Botched executions of death row prisoners in several states show why lethal injection is rightly under review by the U.S. Supreme Court on the grounds it may constitute cruel and unusual punishment.

In a number of cases, injections using different drug combinations have led to long, atrocious death scenes, including that of an Arizona inmate in 2014 who took almost 2 hours to die.

The solution to the stay on one questionable capital-punishment method, however, isn't to revive the even more barbaric electric chair option.

Yellow Mama was retired in 2002 precisely because of legal challenges over gruesome cruelty including inmates roasting alive while strapped in.

Bill sponsor Rep. Lynn Greer, R-Rogersville, says electrocutions will save Alabama money if a dearth of lethal injection drugs means inmates sit longer on death row.

He's wrong. Death penalty appeals will only become more costly for taxpayers if the electric chair is brought back and opponents who believe it is inhumane inevitably challenge its constitutionality.

But the Alabama Senate should refuse to take up reinstatement of the electric chair for a more fundamental reason:

The rank role unfairness and bigotry play in application of the death penalty, particularly in Southern states.

Study after study reveals that black defendants get the death penalty far more often than white defendants, for similar crimes. Black defendants convicted of killing white victims are put on death row in higher proportions than white defendants who killed black victims.

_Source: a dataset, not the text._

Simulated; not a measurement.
{"formula": "Ti3MnCo2", "space_group": "P4/mmm", "property": "orbital make-up of the electronic states", "method": {"name": "r²SCAN, with Löwdin's projections of the states", "program": "our DFT code", "known_error": "In our tests on 61 crystals, our DFT code and VASP agreed within 0.05 eV on a centre and 1 point on a share nine times in ten, but another choice of orbitals often changes a share by 10 to 60% of itself, and typically moves a centre by 0.1 eV, or by 0.3 for an early metal's d and 0.7 for a metal's p."}, "notes": ["Our DFT code projects the states on free atoms' orbitals, made orthogonal by Löwdin's method, and our own script averages over energy, so counts and shares are approximate.", "A shell's centre is the mean energy of the middle 80% of its filled states, over all its element's atoms, and its marks are the means around their 10% and 90% points. Its count includes its share of the bonds, so a formally empty shell has one too.", "Energies are from the Fermi level, and states are counted down to −12 eV, or −17 for Ti 3d. A shell may have gaps between its marks, so its centre is a mean and needn't be a level. Weight in a distant band can pull a mark far out, and the centre too.", "Densities of states are of both spins, and are converged to about 5%, except beside narrow peaks and in dips. Those at the Fermi level are averaged over about 0.1 eV, so beside a steep edge they take in its tail.", "The rest of the states lies in shells that aren't named, such as most elements' outer s, or in no orbital, as between the atoms. Most metals' empty p shells aren't projected on, so their neighbours' counts and shares take in part of that weight.", "The remaining notes are on the crystal's structure and ground state.", "r²SCAN puts the magnetic metals Cr, Fe and Co too low in energy beside many of their compounds, so one that has been made can seem unstable, most of all where that element is among its competing phases.", "r²SCAN can give a metal moments that are too large, or that the real one lacks, and can choose the wrong order."], "values": {"filled_shells": {"Ti 3d": {"electrons_per_atom": 2.9, "centre_eV": -2.11, "lower_mark_eV": -3.8, "upper_mark_eV": -0.7}, "Mn 3d": {"electrons_per_atom": 6.0, "centre_eV": -1.39, "lower_mark_eV": -2.9, "upper_mark_eV": -0.5}, "Co 3d": {"electrons_per_atom": 7.8, "centre_eV": -2.43, "lower_mark_eV": -3.8, "upper_mark_eV": -1.2}}, "states_at_the_fermi_level_per_eV_per_atom": 0.44, "mean_states_per_eV_per_atom_in_ranges_from_the_fermi_level": {"−1.5 to 0 eV": 1.18, "−0.3 to 0 eV": 0.52, "0 to 0.3 eV": 0.48, "0 to 1.5 eV": 0.91}, "shares_at_the_fermi_level_percent": {"Ti 3d": 48, "Co 3d": 16, "Mn 3d": 13, "the rest": 23}, "states_at_the_fermi_level_per_eV_per_atom_of_its_element": {"Ti 3d": 0.43, "Mn 3d": 0.34, "Co 3d": 0.21}}, "structure": {"cell": {"a": 2.973, "c": 8.926}, "sites": [["Ti", "1a", 0, 0, 0], ["Ti", "2g", 0, 0, 0.3395], ["Mn", "1d", 0.5, 0.5, 0.5], ["Co", "2h", 0.5, 0.5, 0.1646]], "relaxed_in": "r²SCAN", "starting_structure": "a calculated one from the Open Quantum Materials Database"}, "ground_state": {"method": "r²SCAN", "program": "our DFT code", "energy_above_hull_meV_per_atom": 2, "magnetic_order": "ferromagnetic"}, "notes_on_the_results": {"notes": ["Within 1.5 eV of the Fermi level the density of states, per eV and atom and averaged over about 0.1 eV, is highest (2.03) at −1.35 eV. Within 1.5 eV of the Fermi level it is lowest (0.44) at the Fermi level."]}, "run_times": {"this_property": ["Our DFT code, r²SCAN single point with density of states (6 atoms, 576 k-points, 3,872-point k-mesh for the density of states, spin-polarised): 28 s on 16 vCPUs (AMD EPYC)."]}}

Add to that the horrifying number of death-row prisoners who've been exonerated, victims of shoddy legal defense or misconduct by prosecutors more interested in winning convictions than the truth.

According to the Death Penalty Information Center, 150 innocent death- row inmates have been exonerated since 1973, including 5 from Alabama.

Yellow Mama, ugly artifact of a morally indefensible death penalty system, shouldn't be returned to service.

Instead, Alabama lawmakers should follow the lead of Nebraska, where legislation to ban execution in favor of life sentences without chance of parole has received bipartisan support.